Exercise: The entries that follow include a run beginning at the line with "MgZn5O6 (R3) |" and ending at the line with "PbMg3Se2Te2 (Pm, monoclinic)"; restate that run word for word and leave the rest out.

Material provided:
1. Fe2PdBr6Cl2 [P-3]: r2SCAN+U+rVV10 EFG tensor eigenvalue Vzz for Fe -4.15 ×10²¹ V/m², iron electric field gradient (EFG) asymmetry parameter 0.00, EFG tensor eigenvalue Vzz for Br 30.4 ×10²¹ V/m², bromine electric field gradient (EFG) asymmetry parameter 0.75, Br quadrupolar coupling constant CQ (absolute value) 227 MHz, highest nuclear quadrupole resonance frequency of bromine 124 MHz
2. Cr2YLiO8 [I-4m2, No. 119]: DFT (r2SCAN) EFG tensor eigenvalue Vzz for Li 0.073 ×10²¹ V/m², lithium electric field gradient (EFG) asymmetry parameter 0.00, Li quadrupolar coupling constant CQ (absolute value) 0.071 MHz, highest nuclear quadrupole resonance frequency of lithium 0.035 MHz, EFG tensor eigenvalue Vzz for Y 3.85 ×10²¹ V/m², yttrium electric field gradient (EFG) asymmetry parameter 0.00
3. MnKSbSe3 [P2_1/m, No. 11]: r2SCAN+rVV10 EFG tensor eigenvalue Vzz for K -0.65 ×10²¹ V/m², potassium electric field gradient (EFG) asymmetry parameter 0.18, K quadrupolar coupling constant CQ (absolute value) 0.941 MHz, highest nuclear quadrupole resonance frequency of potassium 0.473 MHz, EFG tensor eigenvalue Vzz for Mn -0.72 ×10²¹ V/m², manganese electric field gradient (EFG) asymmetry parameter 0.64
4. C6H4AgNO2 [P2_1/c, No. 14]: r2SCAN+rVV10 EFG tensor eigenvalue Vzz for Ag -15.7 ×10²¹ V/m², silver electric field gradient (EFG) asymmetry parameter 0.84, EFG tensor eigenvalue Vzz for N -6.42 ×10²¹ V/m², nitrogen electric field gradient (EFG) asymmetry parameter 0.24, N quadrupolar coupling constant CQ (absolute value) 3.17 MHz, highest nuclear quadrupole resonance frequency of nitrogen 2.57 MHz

---

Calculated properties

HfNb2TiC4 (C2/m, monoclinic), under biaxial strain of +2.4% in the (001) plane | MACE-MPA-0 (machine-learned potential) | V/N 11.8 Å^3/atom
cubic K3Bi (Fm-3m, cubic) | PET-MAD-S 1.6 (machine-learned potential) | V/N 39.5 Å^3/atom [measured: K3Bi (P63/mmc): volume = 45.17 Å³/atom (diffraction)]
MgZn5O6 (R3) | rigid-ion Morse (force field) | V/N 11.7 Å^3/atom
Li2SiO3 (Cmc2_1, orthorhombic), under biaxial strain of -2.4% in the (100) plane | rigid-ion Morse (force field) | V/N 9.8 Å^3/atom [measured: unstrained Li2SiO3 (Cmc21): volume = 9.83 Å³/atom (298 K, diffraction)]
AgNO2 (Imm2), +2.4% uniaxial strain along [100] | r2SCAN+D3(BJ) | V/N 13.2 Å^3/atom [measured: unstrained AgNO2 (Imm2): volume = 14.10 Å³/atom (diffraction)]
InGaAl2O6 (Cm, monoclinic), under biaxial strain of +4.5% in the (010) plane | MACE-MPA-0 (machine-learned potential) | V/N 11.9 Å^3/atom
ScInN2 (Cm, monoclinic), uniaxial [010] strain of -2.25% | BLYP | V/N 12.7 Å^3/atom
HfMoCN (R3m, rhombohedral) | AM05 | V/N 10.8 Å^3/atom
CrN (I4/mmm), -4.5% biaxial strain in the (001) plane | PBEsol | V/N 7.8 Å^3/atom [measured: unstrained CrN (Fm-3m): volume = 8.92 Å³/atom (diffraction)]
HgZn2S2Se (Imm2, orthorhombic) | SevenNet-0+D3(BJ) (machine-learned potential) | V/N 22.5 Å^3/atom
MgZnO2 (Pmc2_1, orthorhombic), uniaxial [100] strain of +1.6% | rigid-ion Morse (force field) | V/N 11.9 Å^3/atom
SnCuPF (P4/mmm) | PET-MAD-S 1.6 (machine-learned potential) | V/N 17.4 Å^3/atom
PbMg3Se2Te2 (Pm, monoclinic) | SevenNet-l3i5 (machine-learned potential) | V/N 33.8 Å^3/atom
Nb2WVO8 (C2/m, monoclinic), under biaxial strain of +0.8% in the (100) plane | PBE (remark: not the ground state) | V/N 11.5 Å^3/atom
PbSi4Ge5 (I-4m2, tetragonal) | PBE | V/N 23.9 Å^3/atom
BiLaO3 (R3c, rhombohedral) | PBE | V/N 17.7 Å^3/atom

Task answer:
MgZn5O6 (R3) | rigid-ion Morse (force field) | V/N 11.7 Å^3/atom
Li2SiO3 (Cmc2_1, orthorhombic), under biaxial strain of -2.4% in the (100) plane | rigid-ion Morse (force field) | V/N 9.8 Å^3/atom [measured: unstrained Li2SiO3 (Cmc21): volume = 9.83 Å³/atom (298 K, diffraction)]
AgNO2 (Imm2), +2.4% uniaxial strain along [100] | r2SCAN+D3(BJ) | V/N 13.2 Å^3/atom [measured: unstrained AgNO2 (Imm2): volume = 14.10 Å³/atom (diffraction)]
InGaAl2O6 (Cm, monoclinic), under biaxial strain of +4.5% in the (010) plane | MACE-MPA-0 (machine-learned potential) | V/N 11.9 Å^3/atom
ScInN2 (Cm, monoclinic), uniaxial [010] strain of -2.25% | BLYP | V/N 12.7 Å^3/atom
HfMoCN (R3m, rhombohedral) | AM05 | V/N 10.8 Å^3/atom
CrN (I4/mmm), -4.5% biaxial strain in the (001) plane | PBEsol | V/N 7.8 Å^3/atom [measured: unstrained CrN (Fm-3m): volume = 8.92 Å³/atom (diffraction)]
HgZn2S2Se (Imm2, orthorhombic) | SevenNet-0+D3(BJ) (machine-learned potential) | V/N 22.5 Å^3/atom
MgZnO2 (Pmc2_1, orthorhombic), uniaxial [100] strain of +1.6% | rigid-ion Morse (force field) | V/N 11.9 Å^3/atom
SnCuPF (P4/mmm) | PET-MAD-S 1.6 (machine-learned potential) | V/N 17.4 Å^3/atom
PbMg3Se2Te2 (Pm, monoclinic) | SevenNet-l3i5 (machine-learned potential) | V/N 33.8 Å^3/atom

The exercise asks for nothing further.